Industry

The hotel marketing metrics that lie, a lot!

Metrics are like best friends, there to guide you and support your instincts in times of uncertainty.

But, like BFFs, metrics can occasionally throw you a curve and – let’s be honest – nothing can make your stomach drop faster than a negative stat.

One negative stat can send your marketing team running in all directions trying to understand exactly what happened. But, more often than you might think, underperforming metrics may actually signal something positive for your property.

Follow along as we dissect the true meaning behind the metrics and why they aren’t as scary as you think.

  1. Website revenue is down year over year

Guess what? One of the most popular ways to evaluate your property’s marketing performance is sometimes inaccurate.

Website revenue is just ONE marketing channel.

Sometimes when one channel is up, it might be at the expense of another channel. Before you sound the alarm: check your occupancy.

Your website bookings may have decreased, but how’s your occupancy? If occupancy is up, that may simply mean you don’t have any available inventory. Less inventory means less availability for bookings made through your website.

That’s a pretty terrific problem to have!

So go easy on your marketing team this month. You’re killing it.

  1. Paid website traffic is down year over year

Don’t panic! It’s time to analyse the bigger picture.

When it comes to website traffic, quality is more important than quantity.

Let’s face it, driving tons of traffic is easy. But driving quality traffic is what moves the needle. Before you sound the alarm: check the quality of traffic.

Check your entrances into the booking engine. After all, that’s the true metric that matters. Are entrances higher or lower than last year? If you don’t see a huge discrepancy, then it’s likely that marketing is driving lower volume, but higher quality traffic. In other words. Spending less to get the same results. And that’s a really good thing.

  1. Your bounce rates are high, really high

Take a deep breath. Your bounce rate is saying a lot of things. And most of them aren’t what you think.

Marketers have been trained to associate high bounce rates with either poor quality traffic to the website or driving the right traffic to the wrong page.

But more often than you’d think, it’s something else entirely. Before you sound the alarm: understand bounce rates better.

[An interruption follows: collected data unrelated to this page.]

ML-DFT (r2SCAN) predicts that hexagonal Mg3RuPd2Mn3 (P-62m) has a spectral position of the reflectivity minimum of 460 nm.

Approximate values from a learned model for known or invented materials

Crystal; Method; Remark; Interfacial work of separation [J m-2]
Al(111) on ReO3(110) (rhenium trioxide structure); ML-r2SCAN+rVV10; this method failed a lab check; 1.93
TiAl(101) on Ta2O5(110) (B-type pentoxide structure); ML-r2SCAN+rVV10; this method failed a lab check; 1.73
Ta (110)/rock salt-type TaC (001) interface; ML-r2SCAN+rVV10; this method failed a lab check; 3.85
V (110)/orthorhombic perovskite-type SrHfO3 (001) interface; ML-r2SCAN+rVV10; this method failed a lab check; 2.39
Rh (001)/ruthenium diboride-type OsB2 (110) interface; ML-r2SCAN+rVV10; this method failed a lab check; 4.89
W (110)/MnP-type PdSi (011) interface; ML-r2SCAN+rVV10; this method failed a lab check; 3.88
Pt (111)/Sr-terminated cubic perovskite-type SrVO3 (001) interface; ML-r2SCAN+rVV10; this method failed a lab check; 1.46
CoAl(110) on Ta3N5(011) (pseudobrookite structure); ML-r2SCAN+rVV10; this method failed a lab check; 1.76
Ta (110)/spinel-type ZnAl2O4 (001) interface; ML-r2SCAN+rVV10; this method failed a lab check; 1.49
V (110)/C40-type TaSi2 (0001) interface; ML-r2SCAN+rVV10; this method failed a lab check; 5.22
Ag(111) on SrMoO4(001) (scheelite structure); ML-r2SCAN+rVV10; this method failed a lab check; 0.50
Os(0001) on WB(110) (α-MoB structure); ML-r2SCAN+rVV10; this method failed a lab check; 4.79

ML-r2SCAN gives Pd4Pt5Mg4 [I4/m] a C_abs/V of a small sphere in water (700–1350 nm) of 4.05 μm²/μm³.
ML-r2SCAN predicts that YNi6Pd6 [Immm] has a C_abs/V of a small sphere in water (700–1350 nm) of 4.31 μm²/μm³.
ML-r2SCAN predicts that Nb2Pt [#129] has a C_abs/V of a small sphere in water (700–1350 nm) of 3.69 μm²/μm³.
ML-r2SCAN predicts that Al8Sn3 [#12] has a C_abs/V of a small sphere in water (700–1350 nm) of 0.97 μm²/μm³.
ML-r2SCAN predicts that FeCoAl4 [#12] has a C_abs/V of a small sphere in water (700–1350 nm) of 3.48 μm²/μm³.
ML-r2SCAN gives Ti16Ga3SnBiAu3 [#12] a C_abs/V of a small sphere in water (700–1350 nm) of 4.04 μm²/μm³.
ML-r2SCAN gives Ba9Mg17GaRh6 [#51] a C_abs/V of a small sphere in water (700–1350 nm) of 6.61 μm²/μm³.
ML-r2SCAN predicts that Y2PtAgAl4 [#38] has a C_abs/V of a small sphere in water (700–1350 nm) of 4.35 μm²/μm³.
ML-r2SCAN+rVV10 predicts that zirconium monotelluride [#225] has a C_abs/V of a small sphere in water (700–1350 nm) of 7.60 μm²/μm³.
ML-r2SCAN predicts that Y2Cu2Sn3 [#63] has a C_abs/V of a small sphere in water (700–1350 nm) of 4.61 μm²/μm³.
ML-r2SCAN predicts that NdScIn [#189] has a C_abs/V of a small sphere in water (700–1350 nm) of 5.19 μm²/μm³.
ML-r2SCAN gives Sr2MgAu3Al4 [#115] a C_abs/V of a small sphere in water (700–1350 nm) of 5.50 μm²/μm³.
ML-r2SCAN predicts that Ca2WCu [#123] has a C_abs/V of a small sphere in water (700–1350 nm) of 5.96 μm²/μm³.
ML-r2SCAN gives CaGaIr2Ge2 [#164] a C_abs/V of a small sphere in water (700–1350 nm) of 5.34 μm²/μm³.
ML-r2SCAN+U gives La2RhPdP2O2 [P-4m2] a C_abs/V of a small sphere in water (700–1350 nm) of 16.2 μm²/μm³.
ML-r2SCAN gives Cu5Pt3 [#123] a C_abs/V of a small sphere in water (700–1350 nm) of 3.83 μm²/μm³.
ML-r2SCAN gives La2Au3Sc4Al [#115] a C_abs/V of a small sphere in water (700–1350 nm) of 6.01 μm²/μm³.
ML-r2SCAN+rVV10 gives Al2Th4N3 [#150] a C_abs/V of a small sphere in water (700–1350 nm) of 4.94 μm²/μm³.
ML-r2SCAN gives Sc6Os6Ga16Sn [#225] a C_abs/V of a small sphere in water (700–1350 nm) of 5.16 μm²/μm³.
ML-r2SCAN predicts that Ti10In3Cu3 [Cmmm] has a C_abs/V of a small sphere in water (700–1350 nm) of 4.28 μm²/μm³.
ML-r2SCAN gives Au2AgPd [#44] a C_abs/V of a small sphere in water (700–1350 nm) of 5.27 μm²/μm³.
ML-r2SCAN gives YPdSi2 [#63] a C_abs/V of a small sphere in water (700–1350 nm) of 6.69 μm²/μm³.
ML-r2SCAN predicts that BaSn4Al8Si [#139] has a C_abs/V of a small sphere in water (700–1350 nm) of 2.99 μm²/μm³.
ML-r2SCAN gives LaSr2HgAu4 [#166] a C_abs/V of a small sphere in water (700–1350 nm) of 5.57 μm²/μm³.
ML-r2SCAN+rVV10 gives Tb3InSe2 [#71] a C_abs/V of a small sphere in water (700–1350 nm) of 7.92 μm²/μm³.
ML-r2SCAN predicts that Sr4Ca3TmSi6Ru2 [#35] has a C_abs/V of a small sphere in water (700–1350 nm) of 6.22 μm²/μm³.
ML-r2SCAN gives ScRuIrIn [#47] a C_abs/V of a small sphere in water (700–1350 nm) of 7.55 μm²/μm³.
ML-r2SCAN gives Sr2LaCuSi2Pt3 [#164] a C_abs/V of a small sphere in water (700–1350 nm) of 6.05 μm²/μm³.
ML-r2SCAN gives YPt4Ni8 [#139] a C_abs/V of a small sphere in water (700–1350 nm) of 3.88 μm²/μm³.
ML-r2SCAN predicts that TiMnV2GaPd2 [P1] has a C_abs/V of a small sphere in water (700–1350 nm) of 4.12 μm²/μm³.
ML-r2SCAN gives Pd2HfIn [#123] a C_abs/V of a small sphere in water (700–1350 nm) of 6.42 μm²/μm³.
ML-r2SCAN+rVV10 predicts that Np4Bi2SeS [#166] has a C_abs/V of a small sphere in water (700–1350 nm) of 6.86 μm²/μm³.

All a bounce means is that a visitor came to the first page of your site and didn’t perform a second action in 30 seconds. Google can’t distinguish between a good and bad interaction, so your visitor may have found the info they needed and left satisfied, or not. Both experiences count as a bounce.

Most modern websites are streamlined to create a better user experience. On a well-designed website, guests orient themselves quickly, get the information they need, and exit. Think about your special offers page. How long would it take to browse it and make an informed decision?

Remember, a bounce doesn’t necessarily mean your visitor left quickly either. It just means they only browsed one page before leaving.